By Jerry Tallmer
Many people think that the greatest short story ever written by an American is Irwin Shaw’s “The 80-Yard Run.” Greatest or not — my own vote goes to Hemingway’s “The Short Happy Life of Francis Macomber” — it is in any event one of those terrific stories you never forget, especially if you were a young guy yourself when you first read it, around the age of Christian Darling when, as a substitute, second-squad halfback, he’d made that clean, pure, 80-yard run in football practice one beautiful day back in college, with his girl, Louise, waiting for him with an embrace at the far end of the field.
Christian Darling never made it as a first-stringer; he was too light, too slow, going up against all those big, beefy bastards on the line. Still, when I went to college, a guy in my class and dorm, Teddy Arico, who couldn’t have weighed much more than I did, though in a tighter, shorter package, was the star scatback of the Big Green football team of those years, no matter how beefy the opposition.
The thing about Christian Darling is that, some years after he got out of school and he and Louise had married and moved to New York, he proved too light and too slow in other, more crucial ways — mentally, politically, culturally, adaptably. Unadaptably, that is. “Let’s go down to 14th Street and hear this guy Odets, he writes plays with a baseball bat,” says Louise’s smartass boyfriend (I paraphrase from leaky memory). Christian doesn’t know what they’re talking about — well, he does, but he doesn’t want to know. You go, he tells his wife and her boyfriend. I’ll be here when you get back.
I don’t know why, last Wednesday morning, having heard the news about Gerald Ford on the radio with my coffee, I after a while began thinking of Christian Darling. But on second thought I do know why. If Gerald Ford was, back at Michigan, precisely one of those big, beefy bastards on the line — first-string center, wasn’t he? — and thus the fictional Darling’s nonfictional enemy, he nevertheless shared with Darling a lightness of mental weight and slowness of thought.
I once interviewed Ford, in his congressional office down in Washington, not so very long before events thrust him into the presidency of the United States. Whatever the subject of my questions — Vietnam, Watergate, Mr. Ford’s balancing act, the daily life of a multi-term Midwestern congressman — it was like drawing nails out of wood. He was pleasant enough, in a brusque way, polite enough, but solid granite from ear to ear.
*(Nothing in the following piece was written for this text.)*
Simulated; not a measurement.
{"formula": "NaNdTiO4", "space_group": "P4/nmm", "property": "point defect", "of": {"defect": "Na vacancy"}, "method": {"name": "r²SCAN supercell at one k-point, searched from several starting structures in PBEsol, corrected for its size, and set against HSE06's band edges", "program": "VASP 6.6.1, with our DFT code for the band edges and the permittivity, and pydefect 0.10.1 for the correction"}, "notes": ["Charges from +3 to −1 were calculated, in a supercell of 112 atoms whose images lie 10.5 Å apart. There, at one mean-value k-point, away from Γ, VASP relaxed 17 defect structures with PBEsol, and then, with r²SCAN, the best at each charge that the defect held. A relaxation stops, often at its first step in the second functional, once it is predicted to gain under 4 meV more in the first or 8 meV in the second, and that gain is counted. One that runs out of steps may have up to 50 meV left. The size correction (after Kumagai and Oba) uses a static permittivity of 11 to 29 by axis.", "Only the nearest neighbours are listed, so longer bonds may be left out.", "The remaining notes are on the crystal's structure and ground state.", "Nd is calculated as trivalent, with its 4f electrons held in the core, so their moment and levels are left out. Its PAW file is pslibrary's, regenerated with an added f projector that was set by agreement with VASP.", "The gap in r²SCAN is usually too narrow, but the 4f levels that are left out, above all Pr's and Tb's, can really lie inside a wide gap, and make the real one narrower still."], "caution": "Some of these results are doubtful; see the notes after them.", "structure": {"origin_choice": 2, "cell": {"a": 3.722, "c": 13.024}, "sites": [["Na", "2c", 0.25, 0.25, 0.0825], ["Nd", "2c", 0.25, 0.25, 0.3912], ["Ti", "2c", 0.25, 0.25, 0.773], ["O", "2c", 0.25, 0.25, 0.5704], ["O", "2c", 0.25, 0.25, 0.9071], ["O", "4f", 0.75, 0.25, 0.2645]], "relaxed_in": "r²SCAN", "starting_structure": "a calculated one from the Materials Project"}, "values": {"stable_charges": null, "transition_levels": null, "formation_energy_with_fermi_level_at_valence_band_top_eV": null, "formation_energy_with_fermi_level_in_mid_gap_eV": null}, "ground_state": {"method": "r²SCAN", "program": "our DFT code", "energy_above_hull_meV_per_atom": 0, "magnetic_order_without_4f_moments": "none"}, "notes_on_the_results": {"notes": ["The perfect crystal gains by a distortion that a defect or a carrier set off in another calculation, so it is probably unstable at 0 K, and these numbers are for the undistorted form.", "The band edges are HSE06's, by our DFT code, 4.3 eV apart. Aligned by the mean electrostatic potential, HSE06's valence-band top lies 0.73 eV below r²SCAN's, and its conduction-band bottom 0.53 eV above r²SCAN's, whose gap is 3.03 eV with the supercell's settings. The 4f electrons of Nd are held in the core, so any band edge, level or trapping that they would bring is left out. Unless it is said below, a deep level stays put while those edges move, so its depth changes by that edge's shift.", "The defect's levels aren't settled, since at a charge of +3 a run didn't finish or didn't settle.", "The study goes on without counting those runs of the defect, so none of the numbers below is settled. That leaves no calculated state at a charge of +3, though one there may be stable. It may lie far lower, so any formation energy below may be far too high, and any charge beyond those that were calculated is a guess. As the Fermi level rises through the gap, the defect's charge goes from +2 to −1. (+2/−1) lies 0.67 eV above the valence-band top and 3.61 eV below the conduction-band bottom. It takes more than one electron at once (negative U), and there the charge +1 lies 0.13 eV higher and 0 lies 0.30 eV higher with its hole self-trapped (and its self-interaction taken out). A missing state could only deepen the acceptor level.", "At a charge of −1, its 5 nearest O (at first 2.28 to 2.64 Å away) move about 0.2 Å outwards. At a charge of +2, with one unpaired electron and 94% of the atoms' spin on two O, one O atom nearby moves 2.4 Å, into the empty site, and then has 1 O at 1.35 Å.", "Formation energy, not settled: 0.74 eV with the Fermi level in mid-gap (0.86 eV at the valence-band top and −1.40 eV at the conduction-band bottom), under the conditions of growth that favour the defect most, with a chemical potential, counted from the element at 0 K, of −2.18 eV for Na, in equilibrium with O₂ gas at 1000 K and 1 bar and solid Nd₂Ti₂O₇ from the Materials Project. Under the conditions that favour it least, it costs 2.18 eV more. Where the energy is below zero, the defect would form until it had moved the Fermi level.", "At a charge of 0 the defect can capture an electron from the conduction-band bottom, which frees 3.91 eV. Its luminescence isn't settled, since its levels aren't, so these numbers are only for information. The atoms then move, by 4.1 amu^½ Å in mass-weighted distance, and give 1.56 eV to phonons, so the emission peaks at 2.35 eV. Of that relaxation, 0.33 eV is the correction for the cell's size, mostly for the ions' polarisation beyond it. The motion and its forces are only those within the cell. By the forces that set off that motion, the phonons' mean energy is 59 meV, and so the Huang–Rhys factor is 26. That makes the band 0.71 eV wide at half its height in the cold, and 0.79 eV at 300 K. The two states' parabolas cross 0.89 eV up, which is the classical barrier to capture without light. Any error in HSE06's gap passes into these energies. This capture is at the level (0/−1), 0.37 eV above the valence-band top and 3.91 eV below the conduction-band bottom. That isn't among the levels above, since the state at a charge of 0 misses being stable by 0.30 eV where it comes nearest. In that state the hole traps itself. 72% of its orbital is on one O, with 13% on another O nearby. The first O's bond to Ti, of 1.74 Å, lengthens by 0.18 Å, and its 4 bonds to Na, of 2.23 to 2.63 Å, change by between −0.11 and +0.33 Å. The O moves 0.20 Å relative to those neighbours."], "on_the_method": {"known_error": "This sort of defect wasn't checked systematically, but donors' levels deeper than 0.1 eV were 0.4 eV from measured ones on average, and anion vacancies' 0.6 eV; formation energies were 0.5 eV off for Schottky and Frenkel pairs, nearly all in halides, and a like calculation of neutral oxygen vacancies was 0.8 eV off."}}, "run_times": {"this_property": ["Our DFT code, r²SCAN single point (14 atoms, 50 k-points): 7 s on 4 vCPUs (AMD EPYC).", "Our DFT code, HSE06 single point with band energies (14 atoms, 36 k-points, bands at 1 k-point): 48 s on 16 vCPUs (AMD EPYC).", "Our DFT code, r²SCAN single point with band energies (14 atoms, 128 k-points, bands at 4 k-points): 8 s on 4 vCPUs (AMD EPYC).", "Our DFT code, r²SCAN DFPT Γ-point phonons, permittivity and Born charges with their ground state (14 atoms, 50 k-points, 144-point k-mesh for the field's response in a reduced basis, 288-point k-mesh for the sum of the electric susceptibility): 3.0 min on 16 vCPUs (AMD EPYC).", "pydefect, finite-size charge corrections, 24 runs: 2 to 5 s each on 4 vCPUs (AMD EPYC), summing to 66 s.", "Its runs, timed or not, include those on the perfect crystal, and any on an element, but not those behind its hull of competing phases."]}}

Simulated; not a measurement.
{"formula": "RbZr2(PO4)3", "space_group": "R-3c", "property": "point defect", "of": {"defect": "N on O's site", "site": ["O", "36f", 0.0548, 0.2143, 0.2009]}, "method": {"name": "HSE06 supercell at one k-point, with the atoms held where r²SCAN left them after a search in PBEsol, and corrected for its size", "program": "VASP 6.6.1, with our DFT code for the band gap and the permittivities, and pydefect 0.10.1 for the correction"}, "notes": ["Charges from +1 to −1 were calculated, in a supercell of 108 atoms whose images lie 9.6 Å apart. There, at one mean-value k-point, away from Γ, VASP relaxed eleven defect structures with PBEsol, and then, with r²SCAN, the best at each charge that the defect held. A relaxation stops, often at its first step in the second functional, once it is predicted to gain under 4 meV more in the first or 8 meV in the second, and that gain is counted. One that runs out of steps may have up to 50 meV left. The size correction (after Kumagai and Oba) uses a static permittivity of 9.5 to 9.7 by axis. Of two sites it is on the one that is lowest at a charge of −1, by 0.04 eV in PBEsol. Its other charges were started only there, and on another site its levels may differ.", "Each charge's spin was chosen at a k-point that splits degenerate levels, and in PBEsol unless another came close there, so a higher one may be the true one. Only the nearest neighbours are listed, so longer bonds may be left out.", "The remaining notes are on the crystal's structure and ground state.", "The gap in r²SCAN is typically 20 to 30% too narrow, by our tests."], "caution": "Some of these results are doubtful; see the notes after them.", "structure": {"cell": {"a": 8.707, "c": 24.529}, "sites": [["Rb", "6b", 0, 0, 0], ["Zr", "12c", 0, 0, 0.1511], ["P", "18e", 0.2848, 0, 0.25], ["O", "36f", 0.0262, 0.2017, 0.9004], ["O", "36f", 0.0548, 0.2143, 0.2009]], "relaxed_in": "r²SCAN", "starting_structure": "a calculated one from the Materials Cloud three-dimensional crystals database, as copied in the data set Massive Atomic Diversity"}, "values": {"host_band_gap_eV": 6.33, "stable_charges": [1, 0, -1], "transition_levels": [{"charges": "+1/0", "above_valence_band_eV": 1.59, "below_conduction_band_eV": 4.73}, {"charges": "0/-1", "above_valence_band_eV": 2.6, "below_conduction_band_eV": 3.73}]}, "ground_state": {"method": "r²SCAN", "program": "our DFT code", "energy_above_hull_meV_per_atom": 0, "magnetic_order": "none"}, "notes_on_the_results": {"notes": ["VASP then ran HSE06 on three of the defect's structures and on the perfect cell, with the atoms held. Those are the states that were stable in r²SCAN or might become so, and the hybrid hasn't tested any other charge. The valence-band top is the perfect cell's highest level, moved by r²SCAN's step from its k-point to the true top, and the gap of 6.3 eV is HSE06's by our DFT code.", "As the Fermi level rises through the gap, the defect's charge goes from +1 to 0, then −1. (+1/0) lies 1.59 eV above the valence-band top and 4.73 eV below the conduction-band bottom. (0/−1) lies 2.60 eV above the valence-band top and 3.73 eV below the conduction-band bottom.", "Counting from the valence-band top, the study from r²SCAN's energies, in the same gap, has (+1/0) at 1.63 eV; (0/−1) at 2.61 eV.", "At a charge of −1, it has 1 P at 1.55 Å and 1 Zr at 1.96 Å, where O had 1 P at 1.53 Å and 1 Zr at 2.08 Å. At a charge of 0, with one unpaired electron and 79% of the atoms' spin on one N, it has 1 P at 1.61 Å and 1 Zr at 2.16 Å, where O had 1 P at 1.53 Å and 1 Zr at 2.08 Å. At a charge of +1, with two unpaired electrons and 77% of the atoms' spin on one N, it has 1 P at 1.67 Å and 1 Zr at 2.30 Å, where O had 1 P at 1.53 Å and 1 Zr at 2.08 Å.", "HSE06 often makes so wide a gap too narrow, by a few tenths of an eV or, in the widest, by over 2 eV, so levels may lie further from one edge or both than is given, and one just inside the true gap may be missed."], "on_the_method": {"known_error": "Only two deep acceptors' levels were checked, which were 0.06 and 0.13 eV deeper than measured."}}, "run_times": {"this_property": ["Our DFT code, r²SCAN single point (36 atoms, 25 k-points): 17 s on 4 vCPUs (Intel Xeon).", "Our DFT code, HSE06 single point with band energies (36 atoms, 16 k-points, bands at 2 k-points): 89 s on 16 vCPUs (AMD EPYC).", "Our DFT code, r²SCAN single point with band energies (36 atoms, 50 k-points, bands at 4 k-points): 13 s on 16 vCPUs (Intel Xeon).", "Our DFT code, r²SCAN DFPT Γ-point phonons, permittivity and Born charges with their ground state (36 atoms, 25 k-points, further k-points of its own for the field's response): 81 s on 16 vCPUs (AMD EPYC).", "pydefect, finite-size charge corrections, 12 runs: 2 to 4 s each on 4 vCPUs, summing to 34 s.", "Its runs, timed or not, include those on the perfect crystal, and the semilocal search for the defect's structures."]}}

Unforthcoming. I don’t think there was all that much to come forth. He walked around, did not sit down, and, yes, he was very large and lumbering.
And then, some months, maybe a year later, the hearts of the nation were lifted — my heart not least — by that same staunch, unmodulated voice saying: “My fellow Americans, our long national nightmare is over.” Hallelujah! Decency, a clean broom, in the White House. Let us all take a deep breath … and then, exactly one month later, the balloon bursts, the wind goes out of it and us, all of us: a full, free and fair pardon to the ex-president who told us he was not a crook even as he and his gang were crooking all the civil liberties they could think of.
But before that, I was sent back down to Washington to interview Betty Bloomer Ford, onetime Martha Graham dancer, now first lady-to-be, she and he not yet moved out of their suburban Washington house, with Secret Service vans and cars pulled up to block the driveway and any other access.
She was as forthcoming as her husband was not, or had not been with me. Toying nervously with the Venetian blinds, she talked of her aches and pains; of her loneliness when Mr. Ford was away, far from town, on political business, as he always seemed to be; of her youth and girlhood and dancing days, and of her marriage. She spoke of everything except the marriage that had preceded that marriage, which I learned of only when I read about it in some other newspaper. She was, in short, though not the Louise of the Irwin Shaw story — not in a million years — still quite the opposite of the big, blunt football player to whom she would be married until the day he died.
Life is strange. When Frances and I got married, at the Jockey Club of the Ritz Carlton Hotel on Central Park South — the “old” Ritz Carlton, not the new one where the St. Moritz used to be — somebody said: “Look over there — that’s Mr. and Mrs. Gerald Ford at that table against the wall.” We looked, and sure enough, it was. Frances the dancer went dashing over to invite them to our wedding. Two or three Secret Service men drew their guns, just in case. The Fords thanked Frances, but said they were going to theater. They wished us well. I don’t think Betty Ford recognized or recalled me at all. He certainly did not.
Well, now he is gone. So is the Jockey Club. So, of course, is Richard Nixon. But Christian Darling is going to be speeding, zigzagging, broken-field spinning downfield in that one glorious, tackle-free, 80-yard burst forever.